> Or perhaps a different lesson is that if you want a better world to exist, choose to live it. Sometimes there will be those which do not share this vision and actively work against your choice.
So you need the power to abide by your choices and not others'. I think the colloquial understanding of "power" is somewhat different than I want to convey. Power is potential, the ability to affect or effect, control[0]. Violence can be powerful, because a dead foe can't hurt you. Nonviolence can be powerful, because a dissuaded foe can't hurt you. Who you are determines what you do. What you do reflects who you are. The path you are walking on, whether to your design or not, requires power to prevent straying.
> Power is potential, the ability to affect or effect, control[0]. Violence can be powerful, because a dead foe can't hurt you. Nonviolence can be powerful, because a dissuaded foe can't hurt you.
I was going more for the "be the change you want" perspective than what perceived power can accomplish. Ultimately, power is an illusion and consumes rather than enables.
> Who you are determines what you do.
Technically this is correct. However, it ignores choice and the value of personal growth found in honest introspection.
> What you do reflects who you are.
Very true. And if one chooses to do something different than what would have been done as an earlier version of oneself, does that not reflect growth?
> The path you are walking on, whether to your design or not, requires power to prevent straying.
Choice is not power, even though it is powerful, unless the assumed one of the multitude of definitions cited is the first:
The ability to do or undergo something.
Which is incongruent with the implication of what I originally quoted:
The lesson is clear, that if you want a world you want to
be a part of, then you must become powerful and choose to
use that power for good.
You're going from a conventional understanding of "power", along the lines of how it is discussed in politics. I'm suggesting an alternative understanding. Power can mean the enabler of an action. Power can mean the quality of being able. Power is neither good nor bad; but power can stand in relation to a context that is good or bad. Power is associated with mostly anything that has meaning: a weapon, a sentence, a conviction, an innate ability, a fortune, a name. Why can police beat down nonviolent protestors? Because the police are powerful. Why can an idea become a movement? Because the idea, and the people who participate, are powerful. Choice is powerful; to have choices and to make choices involves power. A drop of water has the power to fall, gravity has the power to make it fall, and I have the power to reach out and catch the drop. There's power in anything, if you want there to be. Isn't the fact that one is drawn to ascribe power to a concept indicative of the power of the concept? But I think "potential" is sufficient as a definition.

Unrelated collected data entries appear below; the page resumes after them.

VRh in Pmma, cell parameters taken from CrRh
functional: SevenNet-l3i5 (machine-learned potential)
remark: without LO-TO splitting
top zone-centre optical mode: 252 cm-1

MgPdO3 in P6322
functional: PBEsol
remark: without LO-TO splitting
top zone-centre optical mode: 609 cm-1

PdIrGe in P4/nmm
functional: SevenNet-0 (machine-learned potential)
remark: without LO-TO splitting
top zone-centre optical mode: 243 cm-1

Cd₂NH in R3̄m
functional: LDA
remark: without LO-TO splitting
top zone-centre optical mode: 567 cm-1

ordered Ga₀.₂Al₀.₈N in Immm, uniaxially strained by +1.5% along [010]
functional: PBEsol
remark: without LO-TO splitting
top zone-centre optical mode: 775 cm-1

MgPt5 in Cmmm
functional: r2SCAN
remark: without LO-TO splitting
top zone-centre optical mode: 289 cm-1

orthorhombic Ga₂Se₃ in Imm2
functional: r2SCAN
remark: without LO-TO splitting
top zone-centre optical mode: 281 cm-1

δ′-NbN, +1.5% strain along [11̄00], no Poisson relaxation
functional: PBEsol
remark: without LO-TO splitting
top zone-centre optical mode: 648 cm-1

Hf₂Ti₂O in P4/mmm, cell parameters taken from Hf₂Zr₂O
functional: MACE-MPA-0 (machine-learned potential)
remark: without LO-TO splitting
top zone-centre optical mode: 355 cm-1

ordered In₀.₂₅Ga₀.₇₅P₀.₅Sb₀.₅ in Pm, -4.5% strain along [100], no Poisson relaxation
functional: HSE06
remark: without LO-TO splitting
top zone-centre optical mode: 369 cm-1

SrZrAs2O8 in C2/m, at 12 GPa
functional: PBEsol
remark: without LO-TO splitting
top zone-centre optical mode: 935 cm-1

CdSn₂Se₂Te in P3m1, +3% equibiaxial strain in (0001)
functional: PBEsol
remark: without LO-TO splitting
top zone-centre optical mode: 140 cm-1

ordered Ga₀.₅Al₀.₅P₀.₂₅Sb₀.₇₅ in R3m
functional: PET-MAD-S 1.6 (machine-learned potential)
remark: without LO-TO splitting
top zone-centre optical mode: 419 cm-1

Ba₂CoGa in R3m, +1% strain along [112̄0], no Poisson relaxation
functional: r2SCAN
remark: without LO-TO splitting
top zone-centre optical mode: 181 cm-1

cinnabar-type CdTe, uniaxially strained by -0.5% along [11̄00]
functional: PET-MAD-S 1.6+D3(BJ) (machine-learned potential)
remark: without LO-TO splitting
top zone-centre optical mode: 166 cm-1
observed: unstrained CdTe (F-43m): highest zone-centre phonon = 141 cm⁻¹ (Raman scattering)

CdPbSe₂ in Pmc2₁
functional: LDA
remark: without LO-TO splitting
top zone-centre optical mode: 204 cm-1

Ta2CuRuNi2Ga2 in C222
functional: HISS
remark: without LO-TO splitting
top zone-centre optical mode: 253 cm-1

zincblende Si₀.₅Ge₀.₅, uniaxially strained by +3.6% along [001]
functional: Tersoff (force field)
remark: without LO-TO splitting
top zone-centre optical mode: 443 cm-1
observed: Si0.5Ge0.5 (diamond-type random alloy, Fd-3m): highest zone-centre phonon = 490 cm⁻¹ (film, 300 K, Raman scattering)

NiCu₄ in I4/m
functional: HSE06
remark: without LO-TO splitting
top zone-centre optical mode: 230 cm-1

SrSnWO₆ in P312
functional: r2SCAN
remark: without LO-TO splitting
top zone-centre optical mode: 782 cm-1

KCdSbCl₆ in P312, -3% biaxial (0001) strain at constant perpendicular cell length
functional: r2SCAN
remark: without LO-TO splitting
top zone-centre optical mode: 259 cm-1

ordered InAl₀.₅Ga₀.₅BN₃ in P1
functional: r2SCAN
remark: without LO-TO splitting
top zone-centre optical mode: 1285 cm-1

Ba2HfZrO6 in Fm-3m, -3% biaxial strain in the (001) plane
functional: PBEsol
remark: without LO-TO splitting
top zone-centre optical mode: 893 cm-1

FeAl in Imma, at 4 GPa
functional: PBEsol
remark: without LO-TO splitting
top zone-centre optical mode: 421 cm-1

ordered La₃CuSi₀.₅Ge₀.₅Se₇ in P3, uniaxially strained by -2.4% along [11̄00]
functional: PBEsol
remark: without LO-TO splitting
top zone-centre optical mode: 425 cm-1

Be2MgHgSe4 in I-4
functional: PBEsol
remark: without LO-TO splitting
top zone-centre optical mode: 508 cm-1

PbRhF₆ in R3̄
functional: r2SCAN
remark: without LO-TO splitting
top zone-centre optical mode: 553 cm-1

AgBiF₄ in I4₁/amd
functional: PBEsol+D3
remark: without LO-TO splitting
top zone-centre optical mode: 424 cm-1

CuAgCdSnSe₄ in I4̄
functional: PET-OMat-S (machine-learned potential)
remark: without LO-TO splitting
top zone-centre optical mode: 209 cm-1

KBa2TlI6 in R3
functional: PBEsol
remark: without LO-TO splitting
top zone-centre optical mode: 104 cm-1

Ti₂GeO in R3m
functional: r2SCAN
remark: without LO-TO splitting
top zone-centre optical mode: 477 cm-1

CsVBr₆ in C2/m
functional: r2SCAN
remark: without LO-TO splitting
top zone-centre optical mode: 228 cm-1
Simulation summary

PBEsol+D3(BJ) predicts that LuAuGe (P63mc) (+1.5% uniaxial strain along [11-20]) has an energy relative to the unstrained cell of 1.634 meV/atom and a uniaxial stress, positive in tension of 1.980 GPa.
MACE-MPA-0 (machine-learned potential) predicts that CdZn3O4 (Cm, monoclinic) (+2% biaxial strain parallel to (100)) has an energy relative to the unstrained cell of 5.391 meV/atom and a mean in-plane stress, positive in tension of 3.157 GPa.
PBE+D3(BJ) predicts that beta-gallium(II) selenide (-0.75% biaxial strain parallel to (0001)) has an energy relative to the unstrained cell of 1.166 meV/atom and a mean in-plane stress, positive in tension of -0.864 GPa.
SevenNet-l3i5 (machine-learned potential) predicts that Co3Cu3Sn2 (Amm2) (-1.5% biaxial strain in the (001) plane) has an energy relative to the unstrained cell of 3.259 meV/atom and a mean in-plane stress, positive in tension of -2.546 GPa.
DFT-r2SCAN gives FeNi2Ge (P4/mmm, tetragonal) (+1% biaxial strain parallel to (001)) (remark: not the ground state; doubtful) an energy relative to the unstrained cell of 1.628 meV/atom and a mean in-plane stress, positive in tension of 2.264 GPa.
vdW-DF2 predicts that CaSrO4 (I422, tetragonal) (uniaxially strained by +3% along [001], zero transverse strain) has an energy relative to the unstrained cell of 8.208 meV/atom and a uniaxial stress, positive in tension of 6.312 GPa.
PET-MAD-S 1.6 (machine-learned potential) predicts that VW2CN2 (Cm, monoclinic) (+3% biaxial strain parallel to (010)) has an energy relative to the unstrained cell of 35.05 meV/atom and a mean in-plane stress, positive in tension of 19.04 GPa.
GFN1-xTB (tight binding) gives InAlP2 (P-4m2) (-1.5% biaxial strain in the (001) plane) an energy relative to the unstrained cell of 2.971 meV/atom and a mean in-plane stress, positive in tension of -1.346 GPa.
SevenNet-l3i5 (machine-learned potential) predicts that gamma′-Fe4C (Pm-3m, cubic) (uniaxial strain ∥ [111]: +3%) has an energy relative to the unstrained cell of 4.327 meV/atom and a uniaxial stress, positive in tension of 4.512 GPa.
PBE+D3(BJ) predicts that V2Mo2O11 (R-3m, rhombohedral) (uniaxial strain ∥ [0001]: -1.5%) has an energy relative to the unstrained cell of 0.387 meV/atom and a uniaxial stress, positive in tension of -0.621 GPa.
DFT (LDA) predicts that zinc germanium dinitride (ZnGeN2) (R3m, rhombohedral) (+0.8% biaxial strain parallel to (0001)) has an energy relative to the unstrained cell of 1.612 meV/atom and a mean in-plane stress, positive in tension of 3.026 GPa.
rev-vdW-DF2 predicts that Pb4SnSe4Te (R3m, rhombohedral) (-1.5% biaxial strain parallel to (0001)) has an energy relative to the unstrained cell of 2.987 meV/atom and a mean in-plane stress, positive in tension of -1.061 GPa.
EAM (force field) gives Fe2CoPt (Cmcm) (+1.5% shear strain between [010] and [100]) an energy relative to the unstrained cell of 1.048 meV/atom and a shear stress of 1.933 GPa.
DFT-r2SCAN gives InGaTeSe (Ima2, orthorhombic) (uniaxially strained by +2% along [100], zero transverse strain) an energy relative to the unstrained cell of 2.461 meV/atom and a uniaxial stress, positive in tension of 1.369 GPa.
DFT-PBE gives a nanosheet of molybdenum dioxydibromide (MoO2Br2) (in-plane strain: +0.5%, biaxial) an energy relative to the unstrained cell of 0.150 meV/atom and a mean in-plane stress, positive in tension of 0.263 N/m.
SevenNet-0 (machine-learned potential) gives HfZr2Nb2O10 (R-3m) (+2% biaxial strain in the (0001) plane) an energy relative to the unstrained cell of 6.384 meV/atom and a mean in-plane stress, positive in tension of 4.608 GPa.
MACE-MPA-0 (machine-learned potential) gives rhombohedral BiAlO3 (-1% biaxial strain parallel to (0001)) an energy relative to the unstrained cell of 2.742 meV/atom and a mean in-plane stress, positive in tension of -3.864 GPa.
DFT-PBEsol predicts that CdZn2O3 (I-4m2, tetragonal) (+0.75% biaxial strain parallel to (001)) has an energy relative to the unstrained cell of 0.307 meV/atom and a mean in-plane stress, positive in tension of 0.544 GPa.
SevenNet-0 (machine-learned potential) predicts that InGa3O6 (Cm, monoclinic) (uniaxial strain ∥ [010]: +2.25%) has an energy relative to the unstrained cell of 3.601 meV/atom and a uniaxial stress, positive in tension of 4.274 GPa.
PET-OMat-S (machine-learned potential) gives Ge5Si3 (P3m1, trigonal) (uniaxial strain ∥ [0001]: -3.6%) an energy relative to the unstrained cell of 13.96 meV/atom and a uniaxial stress, positive in tension of -5.503 GPa.
DFT-PBEsol gives SnSi2 (I-4m2) (+0.8% biaxial strain in the (110) plane) an energy relative to the unstrained cell of 1.142 meV/atom and a mean in-plane stress, positive in tension of 0.934 GPa.
DFT-PBE predicts that CsGaS2-mC16 (+2.4% biaxial strain parallel to (001)) has an energy relative to the unstrained cell of 1.617 meV/atom and a mean in-plane stress, positive in tension of 0.431 GPa.
DFT-PBE gives hexagonal-diamond Ge (P63/mmc) (+1.2% biaxial strain in the (0001) plane) an energy relative to the unstrained cell of 3.021 meV/atom and a mean in-plane stress, positive in tension of 1.693 GPa.
DFT-PBEsol predicts that LaYSc2O6 (P-3m1, trigonal) (+5.4% shear deformation between [11-20] and [0001]) has an energy relative to the unstrained cell of 10.46 meV/atom and a shear stress of 4.417 GPa.
DFT-PBEsol gives Mg4ZrTiO8 (C2/m, monoclinic) (uniaxial strain ∥ [001]: +4.5%) an energy relative to the unstrained cell of 16.35 meV/atom and a uniaxial stress, positive in tension of 10.30 GPa.
PET-OMat-S (machine-learned potential) gives a sheet of InSe (-0.75% biaxial strain in its plane) an energy relative to the unstrained cell of 0.805 meV/atom and a mean in-plane stress, positive in tension of -0.479 N/m.
r²SCAN+D3(BJ) predicts that Zr2Se3Te (Cm, monoclinic) (+1% biaxial strain parallel to (100)) has an energy relative to the unstrained cell of 1.909 meV/atom and a mean in-plane stress, positive in tension of 1.180 GPa.
PET-OMat-S (machine-learned potential) gives Cd4S3Se (P3m1) (-1.5% biaxial strain in the (0001) plane) an energy relative to the unstrained cell of 3.271 meV/atom and a mean in-plane stress, positive in tension of -1.303 GPa.
PET-OMat-S (machine-learned potential) predicts that Ta2NbVO10 (Pm, monoclinic) (-2.4% biaxial strain parallel to (001)) has an energy relative to the unstrained cell of 12.12 meV/atom and a mean in-plane stress, positive in tension of -6.391 GPa.
MACE-MPA-0 (machine-learned potential) predicts that Zr3Nb2O10 (C2/m) (-1.6% uniaxial strain along [100]) has an energy relative to the unstrained cell of 1.216 meV/atom and a uniaxial stress, positive in tension of -2.188 GPa.
DFT-PBEsol gives IrCo3GeSi3 (R3) (+3% uniaxial strain along [11-20]) an energy relative to the unstrained cell of 7.661 meV/atom and a uniaxial stress, positive in tension of 6.887 GPa.
r²SCAN+rVV10 gives zirconium silicon telluride (ZrSiTe) (P4/nmm, tetragonal) (uniaxially strained by -3% along [110], zero transverse strain) (remark: doubtful: it relaxed to a cell whose proportions differ from the given one's by over 8%) an energy relative to the unstrained cell of 12.92 meV/atom and a uniaxial stress, positive in tension of -6.524 GPa.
Compound	Case	Method	Remark	Ground-state partial charge on O from Bader analysis [e]	Final-state Bader charge of O, including the core-hole charge [e]
hydroxylated α-cristobalite SiO2(101) (single silanols, 4.9 OH/nm²)	surface O atom (bonded to Si, and to W of the adsorbate; 0.1 Å above the adsorbate-free surface's top heavy atom) beside the adsorbed product of the step O-WF5* + H2O → O-WF4(OH)* + HF (earlier: WF6 binds at O-H and loses F as HF), adsorption density 0.61 nm⁻²	r²SCAN on r²SCAN+rVV10 geometries	the product may have lower forms	-1.32	-0.80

Computed values

Sc₂MgCBi (P4/mmm, tetragonal) by r²SCAN → (ρλ)_max (worst transport axis) 22.7 ×10⁻¹⁶ Ω m²
Pd₆FeTe (P4/mmm, tetragonal) by r²SCAN → (ρλ)_max (worst transport axis) 17.6 ×10⁻¹⁶ Ω m², current spin polarization 19 %
rhenium pentabromide (P-1, triclinic) by r2SCAN+rVV10 → (ρλ)_max (worst transport axis) 117 ×10⁻¹⁶ Ω m², current spin polarization 100 %
GaAu₈Mg₂ (Immm, orthorhombic) by r²SCAN → (ρλ)_max (worst transport axis) 17.9 ×10⁻¹⁶ Ω m²
Fe₂Mo Laves phase (P6₃/mmc, hexagonal) by r²SCAN → (ρλ)_max (worst transport axis) 15.2 ×10⁻¹⁶ Ω m², current spin polarization 12 %
TlSb (C2/m) by r2SCAN+rVV10 → (ρλ)_max (worst transport axis) 39.4 ×10⁻¹⁶ Ω m²
In₃CuPd₂Sc₃ (P-62m, hexagonal) by r²SCAN → (ρλ)_max (worst transport axis) 35.1 ×10⁻¹⁶ Ω m²
Fe₂NpSi₂ (I4/mmm, tetragonal) by r²SCAN → (ρλ)_max (worst transport axis) 29.1 ×10⁻¹⁶ Ω m²
Pd₁₂IrFe₃ (P4/mmm, tetragonal) by r²SCAN → (ρλ)_max (worst transport axis) 15.5 ×10⁻¹⁶ Ω m², current spin polarization 52 %
La2Pt3Ga6 (P-62m) by r²SCAN → (ρλ)_max (worst transport axis) 25.8 ×10⁻¹⁶ Ω m²
Y2Pd4InGe3 (P-4m2) by r²SCAN → (ρλ)_max (worst transport axis) 15.6 ×10⁻¹⁶ Ω m²
CoMgLaGe₂ (I-4m2, tetragonal) by r²SCAN → (ρλ)_max (worst transport axis) 52.8 ×10⁻¹⁶ Ω m²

So you need the power to abide by your choices and not others'. I think the colloquial understanding of "power" is somewhat different than I want to convey. Power is potential, the ability to affect or effect, control[0]. Violence can be powerful, because a dead foe can't hurt you. Nonviolence can be powerful, because a dissuaded foe can't hurt you. Who you are determines what you do. What you do reflects who you are. The path you are walking on, whether to your design or not, requires power to prevent straying.